Returns a list of indices; each index corresponds to a frame with a peak in the selected channel.

Return type:

list

extract_samples(audio: np.ndarray, amplitude_regions: list, pre_frames_to_include: int = 0, post_frames_to_include: int = 0, pre_envelope_type='hanning', pre_envelope_frames: int = 20, post_envelope_type='hanning', post_envelope_frames: int = 20)

Extracts samples from an AudioFile.

Parameters:
  • audio (np.ndarray) – A 2D numpy ndarray of audio samples

  • amplitude_regions (list) – A list of amplitude regions from the identify_amplitude_regions function

  • pre_frames_to_include (int) – If this is set to greater than 0, the sample will be extended backward to include these additional frames. This is useful for ensuring a clean sample onset.

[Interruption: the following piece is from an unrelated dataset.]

9.331], [-4.668, 6.716, 10.332], [-4.668, 12.168, 10.332], [-10.12, 6.716, 10.332], [0.785, 6.716, 10.332], [0.785, 12.168, 10.332], [-0.785, 9.641, 10.332], [-6.237, 4.189, 10.332], [-6.237, 9.641, 10.332], [4.668, 9.641, 10.332], [-0.785, 4.189, 10.332], [-1.976, 6.678, 11.537], [-1.963, 12.131, 11.527], [-7.418, 6.683, 11.526], [-7.421, 12.141, 11.522], [-1.967, 1.234, 11.517], [-3.473, 9.683, 11.509], [-3.478, 15.132, 11.502], [1.974, 4.23, 11.503], [1.971, 9.684, 11.506], [-3.482, 4.236, 11.51], [-5.419, 8.195, 12.305], [-5.419, 13.647, 12.301], [0.033, 2.743, 12.298], [0.031, 8.192, 12.306], [-5.421, 2.742, 12.306], [-2.726, 5.45, 12.557], [-2.71, 10.901, 12.548], [-8.171, 5.448, 12.539], [-8.169, 10.906, 12.538], [2.736, 10.907, 12.537], [-4.003, 6.33, 13.502], [-3.982, 11.788, 13.495], [-9.445, 6.32, 13.489], [1.466, 6.324, 13.496], [1.466, 11.78, 13.494], [-1.375, 10.106, 13.484], [-6.848, 4.652, 13.486], [-6.838, 10.113, 13.478], [4.062, 10.108, 13.476], [-1.39, 4.641, 13.483], [-1.398, 7.312, 14.431], [-1.365, 12.787, 14.436], [-6.822, 7.345, 14.44], [-6.827, 12.8, 14.445], [-1.371, 1.884, 14.426], [-3.925, 9.152, 14.298], [-3.953, 14.576, 14.305], [1.51, 3.672, 14.306], [1.501, 9.124, 14.305], [-3.942, 3.696, 14.3], [-5.425, 5.496, 15.292], [-5.412, 10.966, 15.28], [-10.869, 5.501, 15.27], [0.029, 5.475, 15.282], [0.045, 10.96, 15.289], [-2.702, 8.24, 15.28], [-2.705, 13.681, 15.276], [-8.143, 8.252, 15.288], [2.746, 8.244, 15.286], [-2.687, 2.808, 15.272], [-3.59, 7.133, 16.335], [-3.552, 12.544, 16.328], [-8.988, 7.118, 16.341], [1.892, 7.111, 16.348], [1.918, 12.592, 16.34], [-1.917, 9.399, 16.354], [-7.421, 3.949, 16.372], [-7.386, 9.44, 16.358], [3.488, 9.432, 16.355], [-1.917, 3.977, 16.346], [3.734, 16.493, 19.121], [2.979, 13.209, 19.166], [7.728, 20.864, 19.125], [7.023, 17.617, 19.029], [1.18, 18.67, 19.1], [0.484, 15.407, 19.202], [-0.301, 12.126, 19.219], [4.44, 19.77, 19.1], [-1.407, 20.824, 19.073], [-2.099, 17.58, 19.139], [-2.788, 14.342, 19.127], [1.9, 21.955, 19.109], [6.261, 14.331, 19.178], [-5.36, 16.487, 19.243], [-0.626, 24.11, 19.178], [5.066, 17.887, 21.998], [4.351, 14.621, 22.022], [3.611, 11.336, 22.065], [8.339, 18.969, 22.0], [2.516, 20.066, 22.005], [1.806, 16.801, 22.029], [1.072, 13.522, 22.058], [5.796, 21.144, 22.02], [-0.024, 22.242, 21.991], [-0.747, 18.972, 22.029], [-1.466, 15.704, 22.026], [3.248, 23.324, 22.042], [-3.293, 21.158, 22.03], [-4.009, 17.888, 22.039], [-4.743, 14.605, 22.058], [6.541, 19.076, 25.209], [5.814, 15.805, 25.209], [5.087, 12.533, 25.209], [4.36, 9.262, 25.209], [3.997, 21.257, 25.209], [3.27, 17.986, 25.209], [2.543, 14.714, 25.209], [1.816, 11.443, 25.209], [1.452, 23.438, 25.209], [0.725, 20.167, 25.209], [-0.002, 16.895, 25.209], [-0.728, 13.624, 25.209], [-1.819, 22.348, 25.209], [-2.546, 19.076, 25.209], [-3.273, 15.805, 25.209], [3.876, 16.168, 28.069], [3.149, 12.897, 28.069], [7.874, 20.53, 28.069], [7.147, 17.259, 28.069], [1.331, 18.349, 28.069], [0.604, 15.078, 28.069], [-0.123, 11.806, 28.069], [4.603, 19.44, 28.069], [-1.213, 20.53, 28.069], [-1.94, 17.259, 28.069], [-2.667, 13.987, 28.069], [2.058, 21.621, 28.069], [6.42, 13.987, 28.069], [-5.212, 16.168, 28.069], [-0.486, 23.802, 28.069]]}, "structure_relaxed_by_DFT": {"cell_angstrom": [[5.452, 10.905, 0.0], [-10.905, 5.452, 0.0], [0.0, 0.0, 33.569]], "elements": ["O", "O", "O", "O", "O", "O", "O", "O", "O", "O", "Pb", "Pb", "Pb", "Pb", "Pb", "W", "W", "W", "W", "W", "O", "O", "O", "O", "O", "O", "O", "O", "O", "O", "O", "O", "O", "O", "O", "O", "O", "O", "O", "O", "Pb", "Pb", "Pb", "Pb", "Pb", "W", "W", "W", "W", "W", "O", "O", "O", "O", "O", "O", "O", "O", "O", "O", "O", "O", "O", "O", "O", "O", "O", "O", "O", "O", "Pb", "Pb", "Pb", "Pb", "Pb", "W", "W", "W", "W", "W", "O", "O", "O", "O", "O", "O", "O", "O", "O", "O", "O", "O", "O", "O", "O", "O", "O", "O", "O", "O", "Pb", "Pb", "Pb", "Pb", "Pb", "W", "W", "W", "W", "W", "O", "O", "O", "O", "O", "O", "O", "O", "O", "O", "Pb", "Pb", "Pb", "Pb", "Pb", "Pb", "Pb", "Pb", "Pb", "Pb", "Pb", "Pb", "Pb", "Pb", "Pb", "Pb", "Pb", "Pb", "Pb", "Pb", "Pb", "Pb", "Pb", "Pb", "Pb", "Pb", "Pb", "Pb", "Pb", "Pb", "Pb", "Pb", "Pb", "Pb", "Pb", "Pb", "Pb", "Pb", "Pb", "Pb", "Pb", "Pb", "Pb", "Pb", "Pb", "Pb", "Pb", "Pb", "Pb", "Pb", "Pb", "Pb", "Pb", "Pb", "Pb", "Pb", "Pb", "Pb", "Pb", "Pb"], "positions_angstrom": [[-4.708, 9.562, 5.5], [-4.708, 15.014, 5.5], [0.745, 4.11, 5.5], [0.745, 9.562, 5.5], [-4.708, 4.11, 5.5], [-0.926, 7.258, 5.535], [-0.926, 12.71, 5.535], [-6.378, 7.258, 5.535], [-6.378, 12.71, 5.535], [-0.926, 1.806, 5.535], [-2.641, 5.586, 6.462], [-2.641, 11.039, 6.462], [-8.093, 5.586, 6.462], [-8.093, 11.039, 6.462], [2.811, 11.039, 6.462], [-5.404, 8.331, 6.525], [-5.404, 13.784, 6.525], [0.048, 2.879, 6.525], [0.048, 8.331, 6.525], [-5.404, 2.879, 6.525], [-4.011, 7.398, 7.264], [-4.011, 12.85, 7.264], [-9.463, 7.398, 7.264], [1.441, 7.398, 7.264], [1.441, 12.85, 7.264], [-1.116, 9.194, 7.633], [-6.568, 3.741, 7.633], [-6.568, 9.194, 7.633], [4.336, 9.194, 7.633], [-1.116, 3.741, 7.633], [-1.188, 6.348, 8.341], [-1.188, 11.8, 8.341], [-6.641, 6.348, 8.341], [-6.641, 11.8, 8.341], [-1.188, 0.895, 8.341], [-4.071, 10.192, 8.387], [-4.071, 15.645, 8.387], [1.381, 4.74, 8.387], [1.381, 10.192, 8.387], [-4.071, 4.74, 8.387], [-2.675, 8.217, 9.351], [-2.675, 13.67, 9.351], [-8.127, 8.217, 9.351], [2.777, 8.217, 9.351], [-2.675, 2.765, 9.351], [-5.432, 5.448, 9.331], [-5.432, 10.901, 9.331], [-10.884, 5.448, 9.331], [0.021, 5.448, 9.331], [0.021, 10.901, 9.331], [-4.668, 6.716, 10.332], [-4.668, 12.168, 10.332], [-10.12, 6.716, 10.332], [0.785, 6.716, 10.332], [0.785, 12.168, 10.332], [-0.785, 9.641, 10.332], [-6.237, 4.189, 10.332], [-6.237, 9.641, 10.332], [4.668, 9.641, 10.332], [-0.785, 4.189, 10.332], [-1.965, 6.656, 11.445], [-1.964, 12.11, 11.451], [-7.412, 6.652, 11.448], [-7.416, 12.116, 11.436], [-1.965, 1.205, 11.445], [-3.506, 9.694, 11.389], [-3.506, 15.148, 11.386], [1.951, 4.236, 11.38], [1.941, 9.698, 11.378], [-3.504, 4.243, 11.391], [-5.417, 8.189, 12.345], [-5.412, 13.652, 12.342], [0.037, 2.732, 12.341], [0.036, 8.199, 12.339], [-5.409, 2.739, 12.345], [-2.725, 5.429, 12.47], [-2.727, 10.879, 12.471], [-8.176, 5.424, 12.471], [-8.175, 10.881, 12.453], [2.723, 10.878, 12.464], [-3.943, 6.365, 13.43], [-3.943, 11.817, 13.437], [-9.391, 6.365, 13.431], [1.511, 6.356, 13.419], [1.511, 11.815, 13.432], [-1.382, 10.094, 13.391], [-6.831, 4.634, 13.392], [-6.83, 10.108, 13.383], [4.069, 10.092, 13.382], [-1.375, 4.643, 13.389], [-1.328, 7.323, 14.393], [-1.31, 12.779, 14.408], [-6.781, 7.326, 14.403], [-6.759, 12.8, 14.41], [-1.316, 1.875, 14.396], [-3.883, 9.196, 14.086], [-3.879, 14.648, 14.081], [1.564, 3.732, 14.088], [1.574, 9.188, 14.068], [-3.879, 3.745, 14.094], [-5.4, 5.53, 15.344], [-5.4, 11.013, 15.325], [-10.85, 5.545, 15.339], [0.054, 5.534, 15.308], [0.054, 11.014, 15.348], [-2.696, 8.288, 15.134], [-2.689, 13.745, 15.132], [-8.153, 8.284, 15.141], [2.761, 8.304, 15.132], [-2.682, 2.843, 15.138], [-3.646, 7.227, 16.173], [-3.638, 12.693, 16.172], [-9.098, 7.229, 16.185], [1.809, 7.237, 16.157], [1.831, 12.688, 16.181], [-1.973, 9.479, 16.2], [-7.433, 4.034, 16.205], [-7.43, 9.491, 16.192], [3.449, 9.514, 16.201], [-1.951, 4.035, 16.198], [3.803, 16.272, 19.028], [3.107, 12.984, 19.074], [7.812, 20.653, 19.042], [7.099, 17.372, 19.05], [1.27, 18.465, 19.052], [0.568, 15.162, 19.03], [-0.214, 11.902, 19.023], [4.544, 19.524, 19.04], [-1.295, 20.62, 19.042], [-1.985, 17.356, 19.027], [-2.727, 14.111, 19.08], [2.011, 21.722, 19.02], [6.366, 14.101, 19.041], [-5.266, 16.255, 19.062], [-0.553, 23.889, 19.012], [5.117, 17.765, 21.83], [4.428, 14.485, 21.839], [3.702, 11.211, 21.858], [8.412, 18.848, 21.845], [2.569, 19.955, 21.854], [1.869, 16.661, 21.849], [1.148, 13.393, 21.832], [5.871, 21.023, 21.817], [0.044, 22.127, 21.79], [-0.686, 18.84, 21.853], [-1.383, 15.58, 21.83], [3.339, 23.199, 21.844], [-3.24, 21.027, 21.869], [-3.939, 17.75, 21.838], [-4.671, 14.472, 21.842], [6.456, 19.257, 24.892], [5.729, 15.985, 24.892], [5.002, 12.714, 24.892], [4.275, 9.443, 24.892], [3.912, 21.438, 24.892], [3.184, 18.166, 24.892], [2.458, 14.895, 24.892], [1.73, 11.624, 24.892], [1.367, 23.619, 24.892], [0.64, 20.347, 24.892], [-0.087, 17.076, 24.892], [-0.814, 13.804, 24.892], [-1.904, 22.528, 24.892], [-2.631, 19.257, 24.892], [-3.358, 15.985, 24.892], [3.79, 16.349, 27.752], [3.063, 13.078, 27.752], [7.789, 20.711, 27.752], [7.062, 17.439, 27.752], [1.246, 18.53, 27.752], [0.519, 15.258, 27.752], [-0.208, 11.987, 27.752], [4.517, 19.62, 27.752], [-1.299, 20.711, 27.752], [-2.026, 17.439, 27.752], [-2.753, 14.168, 27.752], [1.973, 21.801, 27.752], [6.335, 14.168, 27.752], [-5.297, 16.349, 27.752], [-0.572, 23.982, 27.752]]}, "run_times": ["search of a film's placings with PET-MAD (180 atoms): 222 s on 16 vCPUs (AMD EPYC).", "r²SCAN+rVV10 relaxation of a slab, 5 runs (60 to 180 atoms): 50 to 687 s each on 16 vCPUs (AMD EPYC, Intel Xeon).", "r²SCAN+rVV10 levels of a slab (180 atoms): 186 s on 16 vCPUs (Intel Xeon)."]}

  • post_frames_to_include (int) – If this is set to greater than 0, the sample will be extended forward to include these additional frames. This is useful for ensuring a clean sample release.

  • pre_envelope_type (str) – The envelope type to apply to the beginning of the sound, for a clean onset. Supported envelope types are Bartlett, Blackman, Hamming, and Hanning.

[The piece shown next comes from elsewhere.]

1.0, 0.2416], ["N", 0.1667, 0.1667, 0.2416], ["N", 0.3333, 0.5, 0.2416], ["N", 0.5, 0.8333, 0.2416], ["N", 0.5, 0.3333, 0.2416], ["N", 0.6667, 0.6667, 0.2416], ["N", 0.8333, 1.0, 0.2416], ["N", 0.6667, 0.1667, 0.2416], ["N", 0.8333, 0.5, 0.2416], ["N", 0.0, 0.8333, 0.2416], ["N", 1.0, 0.3333, 0.2416], ["H", 0.3333, 1.0, 0.264], ["H", 0.1667, 0.1667, 0.264], ["H", 0.3333, 0.5, 0.264], ["H", 0.5, 0.8333, 0.264], ["H", 0.6667, 0.6667, 0.264], ["H", 0.6667, 0.1667, 0.264], ["H", 0.8333, 0.5, 0.264], ["H", 0.0, 0.8333, 0.264], ["H", 1.0, 0.3333, 0.264], ["Ti", 0.1742, 0.6727, 0.6746], ["O", 0.8303, 0.9095, 0.7691], ["O", 0.3402, 0.184, 0.9614], ["O", 0.9644, 0.0438, 0.8165], ["Ti", 0.3223, 0.483, 0.6744], ["O", 0.9227, 0.6415, 0.8516], ["O", 0.5495, 0.0917, 0.8578], ["O", 0.1761, 0.3769, 0.9599], ["O", 0.1553, 0.8571, 0.9603], ["O", 0.7099, 0.3811, 0.9589], ["O", 0.4357, 0.1165, 0.9099], ["Al", 0.1456, 0.0674, 0.6758], ["O", 0.842, 0.2491, 0.8094], ["O", 0.4784, 0.4993, 0.9611], ["Ti", 0.8221, 0.8476, 0.8073], ["O", 0.6705, 0.5955, 0.8841], ["Al", 0.6379, 0.3259, 0.7735], ["O", 0.8256, 0.8822, 0.7076], ["Ti", 0.3314, 0.6689, 0.8803], ["O", 0.3335, 0.4981, 0.865], ["O", 0.1883, 0.8111, 0.6537], ["O", 0.9837, 0.1707, 0.7], ["O", 0.5118, 0.3925, 0.7089], ["Al", 0.4135, 0.2178, 0.8265], ["O", 0.8895, 0.2506, 0.7543], ["Al", 0.9948, 0.5082, 0.8513], ["O", 0.2933, 0.1241, 0.6525], ["O", 0.2727, 0.2012, 0.8045], ["O", 0.1128, 0.1863, 0.86], ["O", 0.8794, 0.6726, 0.9614], ["Ti", 0.9091, 0.4924, 0.7265], ["O", 0.3942, 0.6748, 0.7628], ["Al", 0.8225, 0.9982, 0.9419], ["O", 0.2902, 0.3787, 0.7501], ["Ti", 0.8624, 0.5059, 0.9407], ["Ti", 0.9889, 0.3181, 0.6773], ["O", 0.1721, 0.6342, 0.8638], ["O", 0.0264, 0.6468, 0.7014], ["O", 0.0913, 0.3206, 0.7961], ["Ti", 0.9768, 0.3939, 0.7813], ["O", 0.6996, 0.8745, 0.6543], ["O", 0.0386, 0.8591, 0.8124], ["O", 0.6339, 0.7838, 0.805], ["Ti", 0.4827, 0.8289, 0.9386], ["O", 0.0702, 0.9267, 0.7013], ["O", 0.3194, 0.6315, 0.6552], ["Ti", 0.8563, 0.7275, 0.8755], ["O", 0.7703, 0.8237, 0.8521], ["O", 0.9099, 0.4118, 0.9132], ["O", 0.8408, 0.1821, 0.6539], ["Ti", 0.4471, 0.273, 0.681], ["O", 0.7884, 0.0887, 0.8522], ["Al", 0.1589, 0.3567, 0.8787], ["O", 0.0367, 0.2267, 0.9073], ["O", 0.5055, 0.8178, 0.8636], ["Ti", 0.3209, 0.1744, 0.9239], ["O", 0.0181, 0.9256, 0.8685], ["Ti", 0.4787, 0.9987, 0.8914], ["Ti", 0.8184, 0.9973, 0.6792], ["Al", 0.9534, 0.6743, 0.813], ["O", 0.1579, 0.421, 0.7043], ["O", 0.6254, 0.6621, 0.7463], ["O", 0.6985, 0.0586, 0.7009], ["O", 0.8745, 0.169, 0.9567], ["Ti", 0.0173, 0.8497, 0.9405], ["O", 0.0378, 0.3667, 0.854], ["Ti", 0.5861, 0.7838, 0.7674], ["O", 0.0346, 0.5014, 0.6557], ["O", 0.9338, 0.7711, 0.7454], ["O", 0.0927, 0.1299, 0.7504], ["O", 0.8628, 0.6958, 0.6595], ["Ti", 0.1241, 0.02, 0.8353], ["O", 0.8663, 0.3535, 0.7011], ["Ti", 0.023, 0.3565, 0.9321], ["O", 0.5776, 0.2521, 0.8093], ["Ti", 0.2713, 0.5883, 0.7336], ["O", 0.3521, 0.8181, 0.9075], ["O", 0.6213, 0.9805, 0.9086], ["O", 0.4424, 0.4413, 0.6543], ["O", 0.2506, 0.2264, 0.6959], ["O", 0.6635, 0.867, 0.9583], ["Al", 0.0246, 0.0659, 0.8915], ["O", 0.1516, 0.3418, 0.6533], ["Al", 0.4801, 0.4812, 0.7377], ["O", 0.1344, 0.0381, 0.9175], ["O", 0.8054, 0.3743, 0.8561], ["Al", 0.7529, 0.6092, 0.7574], ["O", 0.8437, 0.9567, 0.9047], ["O", 0.2817, 0.7158, 0.7087], ["O", 0.47, 0.9523, 0.9608], ["Ti", 0.9535, 0.9388, 0.7389], ["O", 0.3644, 0.3558, 0.9099], ["Ti", 0.6091, 0.1346, 0.6758], ["O", 0.6154, 0.2928, 0.6554], ["O", 0.4738, 0.1341, 0.6967], ["Al", 0.1511, 0.2616, 0.7213], ["Ti", 0.9657, 0.2037, 0.8301], ["O", 0.0803, 0.5208, 0.75], ["O", 0.6216, 0.9582, 0.7593], ["Ti", 0.7156, 0.1209, 0.7405], ["Ti", 0.3526, 0.5098, 0.9392], ["O", 0.2964, 0.0597, 0.8447], ["O", 0.7884, 0.5635, 0.7193], ["O", 0.5807, 0.4409, 0.7645], ["O", 0.474, 0.3524, 0.8529], ["O", 0.359, 0.6673, 0.9613], ["Ti", 0.9192, 0.7353, 0.6967], ["O", 0.1891, 0.4824, 0.9095], ["O", 0.9409, 0.7182, 0.9099], ["O", 0.4588, 0.653, 0.9124], ["O", 0.997, 0.4887, 0.962], ["O", 0.9919, 0.0243, 0.6549], ["Ti", 0.7024, 0.2224, 0.8376], ["Ti", 0.6954,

  • pre_envelope_frames (int) – The duration in frames of the pre envelope

  • post_envelope_type (str) – The envelope type to apply to the end of the sound, for a clean release. Supported envelope types are Bartlett, Blackman, Hamming, and Hanning.

  • post_envelope_frames (int) – The duration in frames of the post envelope

Returns:

A list of AudioFile objects with the samples

Return type:

list

fit_amplitude_envelope(audio: np.ndarray, chunk_width: int = 5000)

Fits an amplitude envelope to a provided audio file. Detects peaks in an audio file. Peaks are identified by being surrounded by lower absolute values to either side.

Parameters:
  • audio (np.ndarray) – An audio array

  • chunk_width (int) – The audio is segmented into adjacent chunks, and we look for the highest peak amplitude in each chunk.

Returns:

Returns a list of tuples; the tuple has a channel, an index, and an amplitude value.

Return type:

list

identify_amplitude_regions(audio: np.ndarray, level_delimiter: float = -30, num_consecutive: int = 10, scale_level_delimiter: bool = True)

Identifies amplitude regions in a sound. You provide a threshold, and any time the threshold is breached, we start a new amplitude region which ends when we return below the threshold. This is useful for pulling out individual samples from a file that has multiple samples in it.

Parameters:
  • audio (np.ndarray) – An audio array

  • level_delimiter (float) – The lowest level (dBFS) allowed in a region. This will be scaled by the maximum amplitude in the audio file channel that is being analyzed, unless that feature is turned off by the next parameter.

  • num_consecutive (int) – The number of consecutive samples below the threshold required to end a region. Note that these samples will not be included in the amplitude region; they will only be used to determine if an amplitude region is ending.

  • scale_level_delimiter (bool) – Whether or not to scale the level delimiter by the maximum amplitude in the audio file channel that is being analyzed

Returns:

A list of tuples. Each tuple contains the starting and ending frame index of an amplitude region.

Return type:

list